NASA to Increase Sustainable Aircraft Manufacturing with HiCAM
One of the aeronautical challenges of the 21st century is finding a way to quickly construct new, sustainable aircraft. Hi-Rate Composite Aircraft Manufacturing (HiCAM), one of NASA’s newest projects, is tasked with addressing that challenge.
HiCAM is researching how to manufacture large aircraft components, like aircraft wings and fuselages, from composite materials at a higher rate of speed – comparable to that of aircraft made from metallic materials. HiCAM is taking place as part of the Sustainable Flight National Partnership (SFNP), through which NASA and its partners in industry, academia, and government are working to make aviation more sustainable using green technologies. By building more aircraft components out of composites – which can be a custom-tailored mixture of materials like plastics, graphite, and ceramics – an aircraft’s weight can be substantially reduced, making it more fuel-efficient. But how do composites make these innovative designs possible?

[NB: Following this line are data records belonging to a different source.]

DFT results

The reaction [CHO2]* + Ru(tmm)(CO)3 → [CHO2]Ru(tmm)(CO)2* + CO (Ru(tmm)(CO)3 = tricarbonyl(trimethylenemethane)ruthenium) at a full inhibitor layer of HCOOH (bound by HCOOH + NH2* → CHO2* + NH3; 4.3 per nm²), less one molecule per cell, on amorphous Si3N4, surface groups: 4.3 NH2/nm² + 4.3 NH/nm² (1.16 nm² slab cell, gas phase at 10 Pa) was studied in transition-state theory on r2SCAN+rVV10 (remark: not checked against measurements; its edge-sharing tetrahedra may be unusually reactive; one patch of a glass that a learned potential made; the slab has a lower form; with estimated vibrations), where its decadic logarithm of the rate constant for release of the gaseous product from the surface in s⁻¹ at 250 °C equals 12.9 and its log10 of the reactive sticking coefficient at 250 °C equals -14.6.
Within transition-state theory on r2SCAN+rVV10, the reaction O-H* + Ru(acac)2(CO)2 → O-Ru(acac)(CO)2* + Hacac (Ru(acac)2(CO)2 = bis(acetylacetonato)dicarbonylruthenium) at a full inhibitor layer of acetic acid (bound by AcOH + OH* → C2H3O2* + H2O; 3.4 per nm²), less one molecule per cell, on amorphous SiO2 surface with an OH density of 4.1 nm⁻² (1.45 nm² slab cell, gas phase at 10 Pa) (remark: not checked against measurements; one patch of a glass that a learned potential made; the slab has a lower form; with estimated vibrations) is found to have a decadic logarithm of the rate constant for release of the gaseous product from the surface in s⁻¹ at 250 °C of 8.8 and a log10 of the reactive sticking coefficient at 250 °C of -11.8.
The reaction 2 CH3S* → (CH3S)2 at a full inhibitor layer of methanethiol (bound by MeSH → CH3S* + ½ H2; 6.1 per nm²) on clean (111) facet of Cu (1.48 nm² surface unit cell) was studied in transition-state theory on r2SCAN+rVV10 (remark: this method missed its lab check on layers' densities and losses; with estimated vibrations), where its decadic logarithm of the rate constant for release of the gaseous product from the surface in s⁻¹ at 250 °C equals 8.5.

Computed values

* Ag$_{2}$ReCl$_{6}$ (space group R-3, no. 148): r²SCAN+rVV10 incompressibility 28 GPa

According to r2SCAN+rVV10, an Al atom (in C2H6Al; bonded to 2 C, and to Si of the surface) of the adsorbed product of the step Si-H* + AlMe3 → Si-AlMe2* + CH4 on silicon (100) surface in the 2×1 reconstruction with one hydrogen atom bonded to each dimer atom (coverage 0.85 per nm²) (remark: the product may have lower forms) has an Al–C bond length of 1.95 Å, an Al–Si bond length to the surface of 2.45 Å and a Δz above the uppermost heavy atom of the adsorbate-free surface of 2.3 Å.
According to r2SCAN+rVV10, an Al atom (in CH3Al; bonded to C, and to 4 Mo of the surface) of reacted AlHMe2 (split into CH3Al (on Mo), H (on Mo) and CH3 (on Mo)) on pristine Mo(110) (coverage 0.89 per nm²) (remark: other products may be lower) has an Al–C bond length of 1.95 Å, a shortest Al–Mo bond length to the surface of 2.64 Å, a maximum Al–Mo bond distance to the substrate of 3.01 Å and a Δz above the uppermost heavy atom of the adsorbate-free surface of 2.1 Å.
According to r2SCAN+rVV10, an Al atom (in CH3AlCl; bonded to C and Cl, and to 3 Rh of the surface) of reacted AlMe2Cl (split into CH3AlCl (on Rh) and CH3 (on Rh)) on pristine Rh(111) (coverage 1.01 per nm²) (remark: other products may be lower) has an Al–C bond length of 1.95 Å, an Al–Cl bond length of 2.27 Å, a shortest Al–Rh bond length to the surface of 2.41 Å, a maximum Al–Rh bond distance to the substrate of 2.86 Å and a Δz above the uppermost heavy atom of the adsorbate-free surface of 2.1 Å.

First-principles data

At the B3LYP-D4/C-PCM with no outer waters level, [Ir(NH3)4(H2O)2]⁴⁺(aq) (octahedral, doublet) shows a shortest bond length from Ir to ammonia of 2.048 Å, a longest bond length from Ir to ammonia of 2.107 Å and an Ir–OH₂ distance of 2.016 Å.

PBEsol gives ScFe<sub>4</sub>P<sub>2</sub> (001) (P4<sub>2</sub>/mnm) (3.5-Å-thick slab) a ⟨d<sub>NN</sub>⟩ of 2.361 angstrom, a vertical distance between the film's topmost and bottommost nuclei of 2.061 angstrom and a minimum nearest-neighbour distance of 2.310 angstrom. PBEsol gives Co<sub>3</sub>Ga<sub>2</sub>Al<sub>2</sub> (R-3m) an elastic stiffness coefficient c<sub>33</sub> of 303.5 GPa, an elastic stiffness coefficient c<sub>44</sub> of 52.77 GPa, a polycrystalline Poisson's ratio ν (Hill average) of 0.297, a polycrystalline P-wave velocity of 6.135 km/s, a polycrystalline shear wave velocity of 3.298 km/s and a θ<sub>D</sub> from the mean sound velocity of 470.9 K.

First-principles data

r2SCAN+rVV10 gives an Au-for-Ni substitution (Au(Ni)) in cubic NiO (dopant: Au, 6.25%) (remark: not the ground state) a net spin magnetization integrated over the cell of 29 μ_B and a largest local magnetic moment (spin contribution) of 1.701 μ_B.
RS-DDH gives a Pb-for-Al substitution (Pb(Al)) (site 4 of 5) in monoclinic Al5In3N8 (Cm) (1/10 substitution) (remark: doubtful) a net spin magnetization integrated over the cell of 0.500 μ_B and a largest local magnetic moment (spin contribution) of 0.136 μ_B.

Computed values

Formula & Symmetry & Case & Method & Remark & γ$_{surf}$ [J m⁻²] \\
\hline
CsBiSTe (11-20) & R3m & film 13.0 angstroms in thickness & HSE & - & 0.15 \\
NiAg8 & I4/mmm & (110) surface, 12.0 Å film & HSE & doubtful: it includes the strain energy of another functional's geometry & 0.81 \\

Composites have layers of fiber-reinforced materials, usually plastic. These layers are very thin – the thickness of a sheet of paper – and made of stiff, lightweight graphite fibers 10-times smaller than a human hair. Each layer runs in a different direction, and when stacked together and hardened, they form a stiff structure that is not easily broken. Therefore, composites can be even stronger and lighter than the metals that are currently used in aircraft construction. This quality also allows aircraft designers to be more creative in coming up with innovative aerodynamic shapes that can help cut down on fuel usage.
During the next 20 years, the worldwide commercial aviation fleet will need about an estimated 40,000 new aircraft to meet the growing demand for air travel and replace aging airliners. The retirement of older aircraft, combined with anticipated growth in the demand for air travel, translates into replacing most of the current global fleet and doubling its size. Most of these new aircraft will be needed in the single-aisle market.
“Right now, single-aisle airliners like the Boeing 737 are constructed at a rate of about 60 aircraft per month, and they are made from metallic structures. Aircraft that already use composites, like the Airbus A220 or the larger Boeing 787 Dreamliner, are produced at a rate of no more than 14 per month,” said Rick Young, HiCAM’s project manager.
HiCAM’s goal is to accelerate this process, aiming for the capability of constructing 80 aircraft per month using composite materials. To achieve this, researchers are investigating which composite materials and construction methods can best be accelerated to this high rate of production. The production rate is limited by the time it takes to fabricate the parts, assemble them to make large aircraft components, and inspect the results for quality.
Most aircraft components currently made from composites are thermosets, which work similarly to two-part epoxies used around the house. When the two materials mix and are heated, a chemical reaction occurs that combine them into a solid, rigid object. The process is irreversible, and the two materials cannot be separated again.
For each part, the raw composite materials are placed layer-by-layer into a mold. The flexible content of the mold is turned solid by curing it under high heat and pressure in a huge oven called an autoclave. Altogether, this is a long process, with materials placed into the mold, prepared for the autoclave, cured inside the autoclave for up to eight hours, cooled, and assembled into finished components – not to mention all the inspections required throughout the process.
Central to HiCAM’s work is examining which composite materials cure fastest in the autoclave, which could be cured without using an autoclave, and whether there are additional composites that could be adopted into aircraft construction. For example, the project is considering the idea of using thermoplastic materials. As opposed to thermosets, thermoplastics are similar to a glue stick or hot glue. When heated, they melt into liquid. When cooled, they become solid in whatever new shape has been created.
“Thermoplastics don’t require the long eight-hour baking process that thermosets do. They have been widely used in aircraft interiors, overhead storage bins for example, but they have never been used in the aircraft manufacturing industry for larger components like the wings or fuselage,” Young said.
In addition to thermoplastics, HiCAM also is researching the use of new resins to reduce cure time to minutes instead of hours – or even eliminating the need for an autoclave at all. Another way HiCAM is looking to accelerate the production rate is reducing assembly time. Currently, aircraft components made from composites are made in smaller pieces and put together using thousands of fasteners. One solution HiCAM is working on is “stitching” composite parts together before they are cured – effectively fabricating one large composite component that doesn’t require fasteners.
Other time-consuming steps in the production process are when humans perform certain tasks such as inspections. Sometimes, this can slow down the entire assembly line, especially if a component is found to have defects. To resolve these delays, HiCAM is researching ways to involve more automation for tasks like inspections, which would speed things up. Also being looked at is in-situ inspection, or inspection during the manufacturing process itself.
HiCAM is working together with industry partners in the Advanced Composites Consortium on the development of these high-rate composite manufacturing processes. Industry partners include aircraft manufacturers, equipment and software developers, and material suppliers.